In an attempt to make the SMO patchset as non-invasive as possible add a
config option CONFIG_DCACHE_SMO (under "Memory Management options") for
enabling SMO for the DCACHE.  Whithout this option dcache constructor is
used but no other code is built in, with this option enabled slab
mobility is enabled and the isolate/migrate functions are built in.

Add CONFIG_DCACHE_SMO to guard the partial shrinking of the dcache via
Slab Movable Objects infrastructure.

Signed-off-by: Tobin C. Harding <tobin@kernel.org>
---
 fs/dcache.c | 4 ++++
 mm/Kconfig  | 7 +++++++
 2 files changed, 11 insertions(+)

diff --git a/fs/dcache.c b/fs/dcache.c
index 5c707ed9ab5a..5ef68b78b457 100644
--- a/fs/dcache.c
+++ b/fs/dcache.c
@@ -3069,6 +3069,7 @@ void d_tmpfile(struct dentry *dentry, struct inode *inode)
 }
 EXPORT_SYMBOL(d_tmpfile);
 
+#ifdef CONFIG_DCACHE_SMO
 /*
  * d_isolate() - Dentry isolation callback function.
  * @s: The dentry cache.
@@ -3136,6 +3137,7 @@ static void d_partial_shrink(struct kmem_cache *s, void **v, int nr,
 	if (!list_empty(&dispose))
 		shrink_dentry_list(&dispose);
 }
+#endif	/* CONFIG_DCACHE_SMO */
 
 static __initdata unsigned long dhash_entries;
 static int __init set_dhash_entries(char *str)
@@ -3182,7 +3184,9 @@ static void __init dcache_init(void)
 					   sizeof_field(struct dentry, d_iname),
 					   dcache_ctor);
 
+#ifdef CONFIG_DCACHE_SMO
 	kmem_cache_setup_mobility(dentry_cache, d_isolate, d_partial_shrink);
+#endif
 
 	/* Hash may have been set up in dcache_init_early */
 	if (!hashdist)
diff --git a/mm/Kconfig b/mm/Kconfig
index 47040d939f3b..92fc27ad3472 100644
--- a/mm/Kconfig
+++ b/mm/Kconfig
@@ -265,6 +265,13 @@ config SMO_NODE
        help
          On NUMA systems enable moving objects to and from a specified node.

◆ **PROBLEM**
From the dcache patch, please list every line that the diff adds to fs/dcache.c, in the order the lines appear.

◆ **MATERIAL PROVIDED**

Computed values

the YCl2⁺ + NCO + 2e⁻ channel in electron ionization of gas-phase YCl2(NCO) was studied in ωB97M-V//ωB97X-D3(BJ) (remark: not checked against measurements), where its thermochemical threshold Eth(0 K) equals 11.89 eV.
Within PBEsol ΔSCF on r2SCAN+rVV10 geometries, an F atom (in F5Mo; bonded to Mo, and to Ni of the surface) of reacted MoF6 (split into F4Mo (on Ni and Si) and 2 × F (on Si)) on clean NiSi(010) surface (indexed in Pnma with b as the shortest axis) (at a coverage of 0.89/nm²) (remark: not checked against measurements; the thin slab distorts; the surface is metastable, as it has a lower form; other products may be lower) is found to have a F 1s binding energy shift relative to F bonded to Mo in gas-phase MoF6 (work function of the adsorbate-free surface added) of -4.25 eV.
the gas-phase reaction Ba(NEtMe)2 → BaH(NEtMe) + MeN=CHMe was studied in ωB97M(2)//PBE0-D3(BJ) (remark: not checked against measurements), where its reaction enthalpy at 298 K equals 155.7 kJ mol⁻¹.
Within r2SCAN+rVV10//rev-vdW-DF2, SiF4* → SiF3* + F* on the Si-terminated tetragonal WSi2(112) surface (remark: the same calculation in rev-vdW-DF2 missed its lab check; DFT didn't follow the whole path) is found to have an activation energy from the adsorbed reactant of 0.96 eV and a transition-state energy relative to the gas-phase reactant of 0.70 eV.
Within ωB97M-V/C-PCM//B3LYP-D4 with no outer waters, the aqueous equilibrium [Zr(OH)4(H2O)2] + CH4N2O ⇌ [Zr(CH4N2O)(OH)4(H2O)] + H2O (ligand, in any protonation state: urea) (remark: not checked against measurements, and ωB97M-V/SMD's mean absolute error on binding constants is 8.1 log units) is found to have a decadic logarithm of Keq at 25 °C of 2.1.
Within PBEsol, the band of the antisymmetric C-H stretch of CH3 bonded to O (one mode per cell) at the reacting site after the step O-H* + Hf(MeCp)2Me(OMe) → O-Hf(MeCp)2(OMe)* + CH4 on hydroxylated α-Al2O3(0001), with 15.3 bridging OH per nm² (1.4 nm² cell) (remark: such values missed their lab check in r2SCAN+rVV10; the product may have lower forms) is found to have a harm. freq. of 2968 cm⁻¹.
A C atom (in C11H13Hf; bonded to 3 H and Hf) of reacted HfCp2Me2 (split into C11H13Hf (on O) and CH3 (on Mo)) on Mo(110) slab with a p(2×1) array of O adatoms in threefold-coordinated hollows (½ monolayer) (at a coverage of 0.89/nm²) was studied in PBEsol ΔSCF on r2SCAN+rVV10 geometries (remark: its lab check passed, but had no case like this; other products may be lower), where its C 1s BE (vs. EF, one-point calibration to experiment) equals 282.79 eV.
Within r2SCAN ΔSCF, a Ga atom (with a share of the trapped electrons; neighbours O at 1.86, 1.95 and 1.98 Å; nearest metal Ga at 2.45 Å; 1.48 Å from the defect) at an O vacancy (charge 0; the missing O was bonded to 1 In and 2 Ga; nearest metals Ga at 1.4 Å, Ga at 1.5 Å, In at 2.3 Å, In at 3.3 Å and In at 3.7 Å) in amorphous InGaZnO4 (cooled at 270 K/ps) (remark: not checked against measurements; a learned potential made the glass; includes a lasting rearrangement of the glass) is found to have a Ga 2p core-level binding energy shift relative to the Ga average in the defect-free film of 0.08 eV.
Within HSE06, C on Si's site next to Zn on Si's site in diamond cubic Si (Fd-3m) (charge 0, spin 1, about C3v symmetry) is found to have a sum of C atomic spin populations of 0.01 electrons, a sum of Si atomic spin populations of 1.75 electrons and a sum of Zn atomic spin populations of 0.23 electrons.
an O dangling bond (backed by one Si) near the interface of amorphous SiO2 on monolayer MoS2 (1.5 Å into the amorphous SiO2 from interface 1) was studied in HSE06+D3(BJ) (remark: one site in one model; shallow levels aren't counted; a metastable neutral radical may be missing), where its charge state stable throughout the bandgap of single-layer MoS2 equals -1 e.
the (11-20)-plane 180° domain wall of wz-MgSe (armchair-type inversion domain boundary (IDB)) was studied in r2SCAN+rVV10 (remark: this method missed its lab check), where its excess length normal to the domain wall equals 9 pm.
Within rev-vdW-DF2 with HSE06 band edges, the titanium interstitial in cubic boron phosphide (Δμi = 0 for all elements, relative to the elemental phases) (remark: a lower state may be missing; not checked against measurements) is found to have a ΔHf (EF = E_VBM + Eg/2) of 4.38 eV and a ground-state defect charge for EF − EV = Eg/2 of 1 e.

◆ **RESPONSE AREA**
#ifdef CONFIG_DCACHE_SMO
#endif /* CONFIG_DCACHE_SMO */
#ifdef CONFIG_DCACHE_SMO
#endif